(Text segment begins)

Toronto’s Mackenzie House: Tales Of The Haunted Past

William Lyon Mackenzie has been remembered as a lot of things: a Scottish man, a journalist, a politician, a literary fighter, and most importantly- a haunter. As the first mayor of Toronto, Mackenzie left an impact on the city that can still be felt today, especially if you are to step foot into the house in which he drew his last breaths. Which is why, to this day over 150 years after his death, Toronto’s Mackenzie House has been classified as one of the most haunted places in the city.

When Mackenzie emigrated to Scotland in 1820, his life was not set for the political path. Instead, he became a general merchant. Yet, throughout his life, he started to experience the discontent that was worming its way into Upper Canada. In 1824 Mackenzie used his passion of writing to take a political stand in Canada, founding a newspaper called the Colonial Advocate in which he criticized the current government before forming a more radical paper, the Constitution where he led a literary rebellion in attempts to overthrow the British rule.

In 1834 Mackenzie became the very first mayor of Toronto, which sadly wasn’t his greatest accomplishment. He didn’t manage to deal with the cites excessive debt or public work. Instead, he focused solely on ridding the city of the Tory officials.

Later in his life, Mackenzie moved to his Bond Street home, which would soon be classified as one of the most haunted sites in the city. He died in the house in 1861 following an apoplectic seizure.

However, it wasn’t until nearly 100 years later, in the 1940s when visitors started to report the building as haunted. It was during this time that the house was on its way to becoming a museum and that’s really when the ghost stories started to kick off.

According to the Toronto & Ontario Ghost and Haunting Research Society both Mackenzie and his wife, who also died in the house twelve years after the mayor, still haunt the premise today. One of the most common sightings occurs in the third-floor bedroom, where both workers and guests claim to spot a small bad man in a wig and frock coat.

Another common haunting that guests often witness are cold spots throughout the house, as well as the sound of footsteps when no one is on the floor above. The printing press, which Mackenzie used for his papers, can also be heard starting up in the basement, even though no one is near it.

Of course, Mackenzie’s children are also said to haunt the residence and some guests recall seeing a teenage girl in the upper rooms. One witness even told the Haunting Research Society that “as I was going up to the second floor, I had a weird sensation come over me..I looked to the second room and I saw a young girl (early teens) standing by the dresser..I was convinced that It was his daughter and the name Elizabeth kept popping into my head.”

Although Toronto’s Mackenzie House is one of the most haunted places in the city, there are a variety of other locations throughout the city that also have ghosts wandering down the halls.

(Text segment ends)

Task description:
According to the article on Toronto's Mackenzie House, what newspaper did Mackenzie found in 1824?

(Provided data begins)

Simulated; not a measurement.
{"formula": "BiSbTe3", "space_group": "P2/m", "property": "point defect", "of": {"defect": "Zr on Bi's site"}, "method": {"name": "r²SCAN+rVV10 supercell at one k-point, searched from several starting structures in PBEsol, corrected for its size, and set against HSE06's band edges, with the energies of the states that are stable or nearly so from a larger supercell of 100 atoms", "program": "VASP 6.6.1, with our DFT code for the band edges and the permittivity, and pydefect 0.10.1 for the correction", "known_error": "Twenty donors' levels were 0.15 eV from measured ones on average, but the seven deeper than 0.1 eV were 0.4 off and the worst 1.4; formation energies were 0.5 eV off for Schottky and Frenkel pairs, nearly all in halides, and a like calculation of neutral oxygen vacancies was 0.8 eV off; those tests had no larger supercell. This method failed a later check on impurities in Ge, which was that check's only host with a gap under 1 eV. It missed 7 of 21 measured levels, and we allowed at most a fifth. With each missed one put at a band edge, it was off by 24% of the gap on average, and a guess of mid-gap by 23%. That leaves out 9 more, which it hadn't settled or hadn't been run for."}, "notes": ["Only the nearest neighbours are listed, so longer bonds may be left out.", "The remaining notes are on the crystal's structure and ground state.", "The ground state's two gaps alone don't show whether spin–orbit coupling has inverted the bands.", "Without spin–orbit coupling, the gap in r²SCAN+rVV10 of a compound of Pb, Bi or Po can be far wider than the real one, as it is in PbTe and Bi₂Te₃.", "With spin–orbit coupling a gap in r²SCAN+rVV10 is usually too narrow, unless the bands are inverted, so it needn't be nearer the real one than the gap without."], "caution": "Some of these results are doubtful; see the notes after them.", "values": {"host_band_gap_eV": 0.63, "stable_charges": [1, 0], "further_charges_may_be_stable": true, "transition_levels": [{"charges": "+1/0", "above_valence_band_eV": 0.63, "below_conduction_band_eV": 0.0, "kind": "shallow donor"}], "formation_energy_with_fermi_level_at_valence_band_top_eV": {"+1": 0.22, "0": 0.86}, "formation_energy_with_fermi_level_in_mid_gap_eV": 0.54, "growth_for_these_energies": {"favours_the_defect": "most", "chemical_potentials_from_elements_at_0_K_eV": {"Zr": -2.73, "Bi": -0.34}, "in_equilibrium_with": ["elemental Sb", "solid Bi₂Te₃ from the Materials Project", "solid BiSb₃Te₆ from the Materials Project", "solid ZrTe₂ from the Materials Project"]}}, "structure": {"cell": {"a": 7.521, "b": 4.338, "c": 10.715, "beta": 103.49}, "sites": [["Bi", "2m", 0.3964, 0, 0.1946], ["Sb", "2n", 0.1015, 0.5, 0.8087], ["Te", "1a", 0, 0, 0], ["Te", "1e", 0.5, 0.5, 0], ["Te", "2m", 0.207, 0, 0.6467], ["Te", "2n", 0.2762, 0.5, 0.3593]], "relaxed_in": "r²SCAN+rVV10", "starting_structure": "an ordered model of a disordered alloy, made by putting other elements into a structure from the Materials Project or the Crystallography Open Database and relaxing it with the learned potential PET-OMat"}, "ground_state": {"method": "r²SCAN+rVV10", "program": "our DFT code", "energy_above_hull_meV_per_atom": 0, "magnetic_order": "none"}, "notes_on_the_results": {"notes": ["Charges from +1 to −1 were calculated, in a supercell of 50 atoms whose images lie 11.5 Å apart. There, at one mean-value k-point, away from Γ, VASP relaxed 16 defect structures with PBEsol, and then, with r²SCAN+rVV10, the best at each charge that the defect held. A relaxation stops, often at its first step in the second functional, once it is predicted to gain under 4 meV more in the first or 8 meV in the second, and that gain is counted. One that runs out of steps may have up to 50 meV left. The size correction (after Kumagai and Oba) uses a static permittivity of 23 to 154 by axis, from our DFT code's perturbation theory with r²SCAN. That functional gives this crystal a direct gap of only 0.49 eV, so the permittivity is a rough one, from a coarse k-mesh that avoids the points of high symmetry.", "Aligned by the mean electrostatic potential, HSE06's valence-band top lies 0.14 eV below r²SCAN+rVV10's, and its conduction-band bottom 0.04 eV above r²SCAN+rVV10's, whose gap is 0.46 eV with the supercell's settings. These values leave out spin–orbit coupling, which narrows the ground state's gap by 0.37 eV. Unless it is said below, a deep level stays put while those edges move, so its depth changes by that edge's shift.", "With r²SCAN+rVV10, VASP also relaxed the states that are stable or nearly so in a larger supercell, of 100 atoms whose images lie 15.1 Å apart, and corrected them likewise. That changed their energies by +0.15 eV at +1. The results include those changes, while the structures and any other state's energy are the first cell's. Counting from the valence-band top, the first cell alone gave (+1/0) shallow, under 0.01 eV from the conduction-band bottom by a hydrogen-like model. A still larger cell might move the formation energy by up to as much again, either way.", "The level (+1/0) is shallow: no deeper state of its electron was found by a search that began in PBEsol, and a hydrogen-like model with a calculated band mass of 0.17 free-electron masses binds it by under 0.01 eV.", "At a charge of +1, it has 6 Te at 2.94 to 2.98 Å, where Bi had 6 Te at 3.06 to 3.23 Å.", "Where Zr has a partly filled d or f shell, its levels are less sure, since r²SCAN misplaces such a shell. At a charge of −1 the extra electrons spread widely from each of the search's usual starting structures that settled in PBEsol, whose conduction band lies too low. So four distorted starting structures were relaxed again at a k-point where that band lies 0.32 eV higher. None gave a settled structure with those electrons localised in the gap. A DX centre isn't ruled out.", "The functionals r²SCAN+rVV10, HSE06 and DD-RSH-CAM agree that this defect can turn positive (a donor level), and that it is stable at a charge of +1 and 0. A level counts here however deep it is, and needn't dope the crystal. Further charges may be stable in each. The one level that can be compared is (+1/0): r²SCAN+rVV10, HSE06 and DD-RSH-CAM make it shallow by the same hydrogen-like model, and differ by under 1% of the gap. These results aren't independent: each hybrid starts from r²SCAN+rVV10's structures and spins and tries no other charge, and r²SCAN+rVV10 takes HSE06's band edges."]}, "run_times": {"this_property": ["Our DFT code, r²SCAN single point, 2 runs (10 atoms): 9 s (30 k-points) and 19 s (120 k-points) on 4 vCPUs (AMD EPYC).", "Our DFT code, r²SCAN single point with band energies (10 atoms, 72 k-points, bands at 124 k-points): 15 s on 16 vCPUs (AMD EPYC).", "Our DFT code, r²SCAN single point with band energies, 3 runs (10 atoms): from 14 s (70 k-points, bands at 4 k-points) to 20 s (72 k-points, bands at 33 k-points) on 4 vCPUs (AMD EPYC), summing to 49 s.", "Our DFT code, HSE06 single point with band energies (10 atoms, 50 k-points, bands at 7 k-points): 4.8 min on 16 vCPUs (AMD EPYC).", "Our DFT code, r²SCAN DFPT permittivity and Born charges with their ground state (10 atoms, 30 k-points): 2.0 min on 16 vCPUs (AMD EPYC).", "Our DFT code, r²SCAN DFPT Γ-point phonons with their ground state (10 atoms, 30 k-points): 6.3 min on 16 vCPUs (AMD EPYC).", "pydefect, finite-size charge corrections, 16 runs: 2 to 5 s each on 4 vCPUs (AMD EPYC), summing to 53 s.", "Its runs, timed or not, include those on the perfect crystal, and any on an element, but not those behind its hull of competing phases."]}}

(Provided data ends)

Solution:
The Colonial Advocate.